Tilbury finance director Stuart Lee said the sell-off, predicted by Building last June, meant that 80% of the firm’s business was now in support services-related activities.
This move follows the example of former contractor Amey, which reinvented itself as a support services company from a construction and building materials firm last year.
Support services companies, with their steady, long-term income streams, are generally regarded by the City as more attractive investments than cyclical construction stocks.
Lee said a final decision on the sector switch was “out of Tilbury’s hands” because of stock market requirements, but added that it was now “an obvious objective”.

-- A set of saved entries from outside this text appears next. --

- H4NF-III, sheared by +1.5% between the [110] and [001] axes: r²SCAN elastic strain energy 0.088 meV per atom, shear stress τ 0.325 GPa
- Na4H2O2BrCl (Pm), uniaxially strained by -1% along [010]: LDA elastic strain energy 0.312 meV per atom, σ_uniaxial (tensile > 0) -0.685 GPa
- GaAl3N2P2 (P3m1), +1.5% biaxial strain in the (0001) plane: vdW-DF2 elastic strain energy 4.473 meV per atom, mean in-plane stress (negative in compression) 2.896 GPa
- chalcopyrite CdGeAs2 (I-42d), +3% [110] uniaxial strain, lateral dimensions fixed: r²SCAN elastic strain energy 7.171 meV per atom, σ_uniaxial (tensile > 0) 2.956 GPa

Calculations on trigonal MgGeN₂ (P3m1, No. 156) with PET-MAD-S 1.6 (machine-learned potential) yield an incompressibility of 137 GPa.
Calculations on cubic ordered K₁.₇₅Na₀.₂₅S (P4̄3m, No. 215) with PET-OMAD-S (machine-learned potential) yield an incompressibility of 21 GPa.
With DFT (PBEsol), we obtain for Ti3NbC4 (Pm-3m) an incompressibility of 282 GPa.
Calculations on rock-salt TiC (Fm-3m) (at 6 GPa) with PET-OMAD-S (machine-learned potential) yield an incompressibility of 290 GPa. Experimentally, TiC (NaCl structure, Fm-3m) at ambient pressure has a bulk modulus of 242 GPa (from elastic constants).
Calculations on Heusler HfNi₂Ga with DFT (PBEsol) yield an incompressibility of 180 GPa.
With DFT (PBE), we obtain for rock salt ScSe (Fm3̄m, No. 225) an incompressibility of 82 GPa.
With DFT (PBEsol), we obtain for cubic Ga₄SbN₃ (P4̄3m, No. 215) an incompressibility of 118 GPa.
Calculations on cubic ordered Ba₀.₂₅Sr₀.₇₅S (Pm3̄m, No. 221) with r2SCAN meta-GGA yield an incompressibility of 50 GPa.
With DFT (PBEsol), we obtain for HfTiN (Pmn21) an incompressibility of 204 GPa.
Calculations on hcp Lu with DFT (PBEsol) yield an incompressibility of 50 GPa. Measurements on Lu (P63/mmc) find a bulk modulus of 47.6 GPa (hcp, 300 K).
Calculations on tetragonal NbRuRhAl (P4mm, No. 99) with DFT (PBEsol) yield an incompressibility of 229 GPa.
With r2SCAN meta-GGA, we obtain for trigonal TaNbGe (P3m1, No. 156) an incompressibility of 163 GPa.
With PET-OMAD-S (machine-learned potential), we obtain for KMgP (P4/nmm) an incompressibility of 30 GPa.
Calculations on tetragonal VZrTiN₃ (I4mm, No. 107) with DFT (PBEsol) yield an incompressibility of 279 GPa.
With PET-OMAD-S (machine-learned potential), we obtain for ScGa2AlN4 (Cmmm) an incompressibility of 218 GPa.
Calculations on tetragonal NaCdSi (P4/nmm, No. 129) with r2SCAN meta-GGA yield an incompressibility of 36 GPa.
With DFT (PBEsol), we obtain for cubic Pt₆ZnSn (Fm3̄m, No. 225) an incompressibility of 238 GPa.
Calculations on Mo2TaC2N (P-3m1) with r2SCAN meta-GGA yield an incompressibility of 335 GPa.
With PET-OMAD-S (machine-learned potential), we obtain for cubic YLu₃Ni₄Sb₄ (P4̄3m, No. 215) an incompressibility of 105 GPa.
With DFT (PBEsol), we obtain for cubic ordered Zn₀.₂₅Hg₀.₇₅Se (P4̄3m, No. 215) an incompressibility of 54 GPa.
Calculations on cubic ordered Cd₀.₂₅Hg₀.₇₅S (P4̄3m, No. 215) with PET-OMAD-S (machine-learned potential) yield an incompressibility of 59 GPa.
Calculations on trigonal ScYGaN₃ (P3m1, No. 156) (same cell size and shape as ScInGaN₃) with PET-MAD-S 1.6 (machine-learned potential) yield an incompressibility of 243 GPa.
Calculations on tetragonal ordered NaMg₀.₅Zn₀.₅As (P4̄m2, No. 115) with DFT (PBEsol) yield an incompressibility of 39 GPa.
Calculations on half-Heusler MgNiSb with PET-OMAD-S (machine-learned potential) yield an incompressibility of 88 GPa.
Calculations on hexagonal BeTaSi (P6₃/mmc, No. 194) with DFT-LDA yield an incompressibility of 200 GPa.
Calculations on TaNbC (P3m1) (1 + 1 superlattice) with r2SCAN meta-GGA yield an incompressibility of 253 GPa.
With DFT (PBEsol), we obtain for β-Sn (I41/amd) (at 3 GPa) an incompressibility of 70 GPa. Experimentally, Sn (I41/amd) at ambient pressure has a bulk modulus of 53 GPa.
Calculations on B20 PtAl (P2₁3, No. 198) with DFT (PBEsol) yield an incompressibility of 204 GPa.
With DFT (PBEsol), we obtain for α-NaFeO2-type KBiS₂ an incompressibility of 42 GPa.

Last year, Tilbury bought facilities management firm Bandt for £75.3m, which took it a step away from contracting. Tilbury now focuses on long-term maintenance work for industrial and property clients as well as negotiated new-build work for large, repeat clients.
It has already stopped building houses in England, and Tilbury chairman Mike Bottjer said the Scottish business, Tilbury Douglas Homes, no longer fitted in with his long-term strategy. He added that the disposal would provide funds for “the further development of support service operations”.
Lee said the company was considering “a whole range of acquisition opportunities”.
The homes business, which operates from Edinburgh to Glasgow and as far north as Stirling, made a pre-tax profit of £4m in the year to 31 December 1999. It built about 400 houses for an average selling price of £80 000.
Persimmon chief executive John White said the acquisition would mean Persimmon, which currently builds about 600 houses a year in Scotland, would build well over 1000 units in the country this year.
As part of the purchase, Persimmon gets 16 new sites plus further interests in partnership housing schemes. It also adds 1000 plots to Persimmon’s Scottish land bank. This now totals 3100 plots with planning permission.